30 lines
1.7 KiB
TeX
30 lines
1.7 KiB
TeX
|
\section*{Conclusion}
|
||
|
|
||
|
In this chapter, we studied data dependencies within assembly kernels; and more
|
||
|
specifically, data dependencies occurring through memory accesses, which we
|
||
|
call \emph{memory-carried dependencies}. \cesasme{}'s analysis showed in
|
||
|
\autoref{chap:CesASMe} that this kind of dependency was responsible for a
|
||
|
significant portion of state-of-the-art analyzers' prediction errors.
|
||
|
|
||
|
We introduce \staticdeps{}, a heuristic approach based on random values as
|
||
|
representatives of abstract values. This approach is able to find data
|
||
|
dependencies, including memory-carried ones, loop-carried or not, leveraging
|
||
|
semantics of the assembly code provided by \valgrind{}'s \vex. It is, however,
|
||
|
still unable to find aliasing addresses whose source of aliasing is outside of
|
||
|
the studied block's scope ---~and, as such, suffers from the \emph{lack of
|
||
|
context} pointed out in the previous chapter.
|
||
|
|
||
|
\medskip{}
|
||
|
|
||
|
Our evaluation of \staticdeps{} against a dynamic analysis baseline,
|
||
|
\depsim{}, shows that it only finds about 60\,\% of the existing dependencies.
|
||
|
We however enrich \uica{} with \staticdeps{}, and find that it performs on the
|
||
|
full \cesasme{}'s dataset as well as \uica{} alone on the pruned dataset of
|
||
|
\cesasme{}, removing memory-carried bottlenecks. From this, we conclude that
|
||
|
\staticdeps{} is very successful at finding the data dependencies through
|
||
|
memory that actually matter from a performance analysis perspective.
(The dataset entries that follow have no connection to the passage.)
Relaxed crystal structures

Rb3TeO4F (P-43m), relaxed in r2SCAN:
{"group": "P-43m", "cell": {"a": 5.897}, "sites": [["Rb", "3c", 0, 0.5, 0.5], ["Te", "1a", 0, 0, 0], ["O", "4e", 0.1783, 0.1783, 0.1783], ["F", "1b", 0.5, 0.5, 0.5]]}

Rb2HfF6 (P-3m1), relaxed in r2SCAN:
{"group": "P-3m1", "cell": {"a": 6.107, "c": 4.773}, "sites": [["Hf", "1a", 0, 0, 0], ["Rb", "2d", "1/3", "2/3", 0.6966], ["F", "6i", 0.1584, 0.8416, 0.2302]]}

RbLuF4 (Cmcm), relaxed in r2SCAN:
{"group": "Cmcm", "cell": {"a": 4.31, "b": 17.504, "c": 6.371}, "sites": [["Lu", "4c", 0, 0.0838, 0.25], ["Rb", "4c", 0.5, 0.1888, 0.75], ["F", "4a", 0, 0, 0], ["F", "4c", 0.5, 0.0806, 0.25], ["F", "8f", 0, 0.1702, 0.0237]]}

Rb5Lu3F14 (P4/mnc), relaxed in r2SCAN:
{"group": "P4/mnc", "cell": {"a": 8.197, "c": 12.686}, "sites": [["Rb", "2b", 0, 0, 0.5], ["Rb", "8g", 0.2849, 0.7849, 0.25], ["Lu", "2a", 0, 0, 0], ["Lu", "4c", 0, 0.5, 0], ["F", "4e", 0, 0, 0.1672], ["F", "8h", 0.08, 0.2485, 0], ["F", "16i", 0.1796, 0.5467, 0.1161]]}

Rb2HfF6 (Fm-3m), relaxed in r2SCAN:
{"group": "Fm-3m", "cell": {"a": 8.797}, "sites": [["Hf", "4a", 0, 0, 0], ["Rb", "8c", 0.25, 0.25, 0.25], ["F", "24e", 0.2269, 0, 0]]}

Rb7CaLu6F27 (Immm), relaxed in r2SCAN:
{"group": "Immm", "cell": {"a": 4.332, "b": 59.034, "c": 6.346}, "sites": [["Ca", "2a", 0, 0, 0], ["Lu", "4h", 0, 0.0525, 0.5], ["Lu", "4h", 0, 0.6508, 0.5], ["Lu", "4g", 0, 0.7007, 0], ["Rb", "2d", 0.5, 0, 0.5], ["Rb", "4h", 0, 0.5834, 0.5], ["Rb", "4h", 0, 0.1198, 0.5], ["Rb", "4g", 0, 0.2318, 0], ["F", "2b", 0, 0.5, 0.5], ["F", "4g", 0, 0.551, 0], ["F", "4g", 0, 0.1516, 0], ["F", "4h", 0, 0.2, 0.5], ["F", "8l", 0, 0.0254, 0.2743], ["F", "8l", 0, 0.0779, 0.2701], ["F", "8l", 0, 0.6253, 0.2726], ["F", "8l", 0, 0.6758, 0.2501], ["F", "8l", 0, 0.7263, 0.2272]]}

RbLuF4 (Cmcm), relaxed in PBE0:
{"group": "Cmcm", "cell": {"a": 4.323, "b": 17.843, "c": 6.406}, "sites": [["Lu", "4c", 0, 0.0824, 0.25], ["Rb", "4c", 0.5, 0.1918, 0.75], ["F", "4a", 0, 0, 0], ["F", "4c", 0.5, 0.0798, 0.25], ["F", "8f", 0, 0.1679, 0.0248]]}

Rb2KLuF6 (P21/c), relaxed in r2SCAN:
{"group": "P2_1/n", "cell": {"a": 6.437, "b": 6.582, "c": 9.128, "beta": 90.16}, "sites": [["Lu", "2a", 0, 0, 0], ["K", "2d", 0, 0, 0.5], ["Rb", "4e", 0.512, 0.9574, 0.2488], ["F", "4e", 0.0855, 0.0339, 0.2244], ["F", "4e", 0.7356, 0.1871, 0.0395], ["F", "4e", 0.183, 0.2612, 0.9483]]}

Rb7CaLu6F27 (R3), relaxed in r2SCAN:
{"group": "R3", "cell": {"a": 11.073, "c": 19.907}, "sites": [["Ca", "3a", 0, 0, 0.245], ["Rb", "3a", 0, 0, 0.7445], ["Lu", "9b", 0.9473, 0.7641, 0.076], ["Lu", "9b", 0.0232, 0.2149, 0.9168], ["Rb", "9b", 0.9194, 0.7314, 0.5686], ["Rb", "9b", 0.0685, 0.2474, 0.4048], ["F", "3a", 0, 0, 0.0611], ["F", "3a", 0, 0, 0.8799], ["F", "3a", 0, 0, 0.3538], ["F", "9b", 0.9913, 0.8116, 0.9588], ["F", "9b", -0.0093, 0.2279, 0.0241], ["F", "9b", 1.0137, 0.8564, 0.1712], ["F", "9b", 0.1167, 0.273, 0.8159], ["F", "9b", 0.9224, 0.7118, 0.4268], ["F", "9b", 0.0928, 0.2882, 0.5449], ["F", "9b", 1.0197, 0.7873, 0.6968], ["F", "9b", -0.0367, 0.1988, 0.2675]]}

Rb7CaLu6F27 (Imm2), relaxed in r2SCAN:
{"group": "Imm2", "cell": {"a": 4.313, "b": 6.351, "c": 59.721}, "sites": [["Lu", "2a", 0, 0, 0], ["Ca", "2b", 0, 0.5, 0.056], ["Lu", "2b", 0, 0.5, 0.9486], ["Lu", "2b", 0, 0.5, 0.6555], ["Lu", "2b", 0, 0.5, 0.3515], ["Lu", "2a", 0, 0, 0.7046], ["Lu", "2a", 0, 0, 0.3022], ["Rb", "2a", 0, 0, 0.5039], ["Rb", "2b", 0, 0.5, 0.5887], ["Rb", "2b", 0, 0.5, 0.4171], ["Rb", "2b", 0, 0.5, 0.1203], ["Rb", "2b", 0, 0.5, 0.8799], ["Rb", "2a", 0, 0, 0.2335], ["Rb", "2a", 0, 0, 0.7702], ["F", "2b", 0, 0.5, 0.4968], ["F", "2a", 0, 0, 0.5471], ["F", "2a", 0, 0, 0.4519], ["F", "2a", 0, 0, 0.1573], ["F", "2a", 0, 0, 0.8519], ["F", "2b", 0, 0.5, 0.2051], ["F", "2b", 0, 0.5, 0.8044], ["F", "4d", 0, 0.2539, 0.0216], ["F", "4d", 0, 0.2546, 0.9745], ["F", "4d", 0, 0.2608, 0.081], ["F", "4d", 0, 0.2725, 0.9239], ["F", "4d", 0, 0.2697, 0.6308], ["F", "4d", 0, 0.2745, 0.3774], ["F", "4d", 0, 0.2563, 0.6813], ["F", "4d", 0, 0.2451, 0.328], ["F", "4d", 0, 0.2254, 0.7305], ["F", "4d", 0, 0.2292, 0.2776]]}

We also
|
||
|
find that, despite being written in pure Python, \staticdeps{} is at least
|
||
|
30$\times$ faster than its C dynamic counterpart, \depsim; as such, we expect
|
||
|
a compiled and optimized implementation of \staticdeps{} to be two to three
|
||
|
orders of magnitude faster than \depsim{}.
|